Things I can think to check:

- obviously check power to each chip, btut it hash multiple connections for power so make sure it's getting to all of them. It's pretty hard to fully test that since the pads are underneath. So you have to kind of go by inspection and whether it looks like it's "dry".

- check the reset pin, it needs to be high. Don't measure at the resistor but try to get right to the pin. If it's still low then it's being held in reset.

- check the clock is getting to those chips.

- If the chips are both sequential in the chain, then the first will block the second, so focus first on the one lower in the chain. I don't have a good diagram yet - todo. The chain order is

Bank 0: U6, U8, U5, U7, U2, U4, U1, U3
Bank 1: U9, U11, U10, U12, U13, U15, U14, U16

The weird order is because I laid out the chips before we had the docs, so took a guess as to which way the pins oriented for chaining.

- what method did you use for soldering ASICs? oven or reflow air gun? I had one that shorted power and I couldn't see it. I was lucky that reheating with the air gun and giving it a small bump with tweezers got the bridge under to clear. I've found that less paste is better than more.

- if you have a scope then view the data inputs, and chain outputs.

- you can alter the code that sets up the NonceRange values to push zeros for other chips and a start value for that chip close to the expected nonce. That will have that chip find it first before others, so if triggering then you should see what it outputs. But you cannot know if it actually came from that chip except by timing - quickly, or later in the the cycle. Init to just before the nonce on that chip and just after for others gives max difference between them.

- note the chip order above. If any chip is not working then ones after it could be but may not get data from up the chain.

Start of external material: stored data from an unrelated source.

Relaxed structures: NaMn2InTe4

A uniaxial stress strained NaMn2InTe4 along [110]. Positive strain is tensile. Indices refer to the conventional cell of the ordered crystal (I-42m). On the tetragonal axes of the simpler crystal in which Na and In aren't told apart, [110] is of the type <100>. The atoms and the rest of the lattice relaxed, so that the only stress is the imposed one.

NaMn2InTe4 (I-42m), +1.5% uniaxial strain along [110], spin-polarized, relaxed in PBE (VASP):
{"group": "Fmm2", "cell": {"a": 9.359, "b": 9.513, "c": 12.513}, "sites": [["In", "4a", 0, 0, 0.5004], ["Mn", "8b", 0.25, 0.25, 0.2491], ["Na", "4a", 0, 0, 0.9974], ["Te", "8c", 0, 0.2357, 0.3607], ["Te", "8d", 0.2378, 0, 0.6413]]}

NaMn2InTe4 (I-42m), +3% uniaxial strain along [110], spin-polarized, relaxed in PBE (VASP):
{"group": "Fmm2", "cell": {"a": 9.347, "b": 9.654, "c": 12.376}, "sites": [["In", "4a", 0, 0, 0.5008], ["Mn", "8b", 0.25, 0.25, 0.2483], ["Na", "4a", 0, 0, 0.9947], ["Te", "8c", 0, 0.2343, 0.3613], ["Te", "8d", 0.2385, 0, 0.6426]]}

NaMn2InTe4 (I-42m), +4.5% uniaxial strain along [110], spin-polarized, relaxed in PBE (VASP):
{"group": "Fmm2", "cell": {"a": 9.338, "b": 9.795, "c": 12.232}, "sites": [["In", "4a", 0, 0, 0.5011], ["Mn", "8b", 0.25, 0.25, 0.2475], ["Na", "4a", 0, 0, 0.9921], ["Te", "8c", 0, 0.2332, 0.362], ["Te", "8d", 0.239, 0, 0.6439]]}

NaMn2InTe4 (I-42m), +4.5% uniaxial strain along [110], other dimensions held, spin-polarized, relaxed in PBE (VASP):
{"group": "Fmm2", "cell": {"a": 9.373, "b": 9.795, "c": 12.642}, "sites": [["In", "4a", 0, 0, 0.4991], ["Mn", "8b", 0.25, 0.25, 0.252], ["Na", "4a", 0, 0, 0.0063], ["Te", "8c", 0, 0.2323, 0.6383], ["Te", "8d", 0.2375, 0, 0.357]]}

Relaxed structures: Zr2Ti2VN5

In Zr2Ti2VN5, one N atom in 20 (next to 3 V and 3 Zr) was replaced by C, O or S. All runs used one cell of 40 atoms, in which the atoms and the lattice relaxed.

C substituting for N (next to 3 V and 3 Zr) in Zr2Ti2VN5 (R3m), 1 in 20, spin-polarized, relaxed in PBEsol:
{"group": "R3m", "cell": {"a": 6.136, "c": 37.371}, "sites": [["C", "3a", 0, 0, 0.294], ["N", "3a", 0, 0, 0.1062], ["N", "3a", 0, 0, 0.5028], ["N", "3a", 0, 0, 0.6995], ["N", "3a", 0, 0, 0.8994], ["N", "9b", 0.0007, 0.5004, 0.1062], ["N", "9b", 0.0014, 0.5007, 0.5029], ["N", "9b", 0.0022, 0.5011, 0.6989], ["N", "9b", 0.1669, 0.3338, 0.6257], ["N", "9b", 0.167, 0.334, 0.232], ["Ti", "3a", 0, 0, 0.2011], ["Ti", "3a", 0, 0, 0.8036], ["Ti", "9b", 0.0007, 0.5003, 0.8037], ["Ti", "9b", 0.1669, 0.3337, 0.5348], ["V", "3a", 0, 0, 0.598], ["V", "9b", 0.1786, 0.3571, 0.9295], ["Zr", "3a", 0, 0, 0.4026], ["Zr", "3a", 0, 0, 0.9947], ["Zr", "9b", 0.1667, 0.3334, 0.3294], ["Zr", "9b", 0.1669, 0.3338, 0.7362]]}

O substituting for N (next to 3 V and 3 Zr) in Zr2Ti2VN5 (R3m), 1 in 20, relaxed in PBEsol:
{"group": "R3m", "cell": {"a": 6.127, "c": 37.425}, "sites": [["N", "3a", 0, 0, 0.1063], ["N", "3a", 0, 0, 0.5028], ["N", "3a", 0, 0, 0.6989], ["N", "3a", 0, 0, 0.8968], ["N", "9b", 0.0053, 0.5027, 0.9003], ["N", "9b", 0.167, 0.3339, 0.6265], ["N", "9b", 0.1672, 0.3345, 0.4395], ["N", "9b", 0.1675, 0.335, 0.8361], ["N", "9b", 0.1676, 0.3351, 0.0324], ["O", "3a", 0, 0, 0.2925], ["Ti", "3a", 0, 0, 0.2033], ["Ti", "3a", 0, 0, 0.8036], ["Ti", "9b", 0.0061, 0.503, 0.2008], ["Ti", "9b", 0.1672, 0.3344, 0.1373], ["V", "3a", 0, 0, 0.5939], ["V", "9b", 0.0382, 0.5191, 0.5958], ["Zr", "3a", 0, 0, 0.4029], ["Zr", "3a", 0, 0, 0.9966], ["Zr", "9b", 0.0004, 0.5002, 0.4023], ["Zr", "9b", 0.1686, 0.3371, 0.3299]]}

S substituting for N (next to 3 V and 3 Zr) in Zr2Ti2VN5 (R3m), 1 in 20, spin-polarized, relaxed in PBEsol:
{"group": "R3m", "cell": {"a": 6.17, "c": 37.803}, "sites": [["N", "3a", 0, 0, 0.0021], ["N", "3a", 0, 0, 0.2016], ["N", "3a", 0, 0, 0.3941], ["N", "3a", 0, 0, 0.6064], ["N", "9b", 0.1668, 0.3337, 0.5338], ["N", "9b", 0.167, 0.3341, 0.9396], ["N", "9b", 0.1676, 0.3352, 0.127], ["N", "9b", 0.1682, 0.3363, 0.3356], ["N", "9b", 0.1688, 0.3375, 0.732], ["S", "3a", 0, 0, 0.7874], ["Ti", "3a", 0, 0, 0.3037], ["Ti", "3a", 0, 0, 0.7024], ["Ti", "9b", 0.0068, 0.5034, 0.6993], ["Ti", "9b", 0.1672, 0.3345, 0.6372], ["V", "3a", 0, 0, 0.0928], ["V", "9b", 0.0591, 0.5295, 0.0958], ["Zr", "3a", 0, 0, 0.4976], ["Zr", "3a", 0, 0, 0.9035], ["Zr", "9b", 0.1667, 0.3335, 0.2366], ["Zr", "9b", 0.1723, 0.3446, 0.8325]]}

That's all that pops into my head atm.

Hi BBKCoins,

Thanks a lot for your information and great contribution. I have to say this is very very useful for people who are debugging this board.

I used a reflow air gun for soldering ASICs one by one. After soldering each ASIC, I double checked every PIN to make sure the power, GND, CLK, config, report were correct on my oscilloscope. When the ASIC became hot after powered on and the config signal came out at the output PINs, I knew it worked and I would do the next one.

I have moved from a desktop to a laptop and the HW error rate drops to less than 5%. It has been running for 4 hours at 256MHz hashing stably at 3.0~3.2GH/s on eligius.st. Here's chip statistics

Quote
           "Errors / Chip 0": "0000 0000 0035 0037 0042 0036 0041 0019 0041 0027 0027 0000 0034 0035 0027 0033",
            "Nonces / Chip 0": "0005 0000 0742 0682 0776 0684 0741 0739 0706 0725 0737 0010 0726 0732 0749 0772",


It shows that one chip returns only 5 nonces, one returns 10 and another one returns 0 in 4 hours. The rest 13 chips are all working as expected (256M * 13 * 0.95 =3.162G).
I think maybe the 3 problem ASICs are also working but their reports cannot be totally captured by the PIC. Since I soldered chips and tested them in cgminer one by one, I am pretty sure the problem ASICs are located at the half board far from the PIC.
This may indicate that you need to pay some attention on the PCB wire routing for the report PINs of the ASICs far from the PIC.

I will use your method to locate the problem ASICs and hopefully the real reason can be identified soon.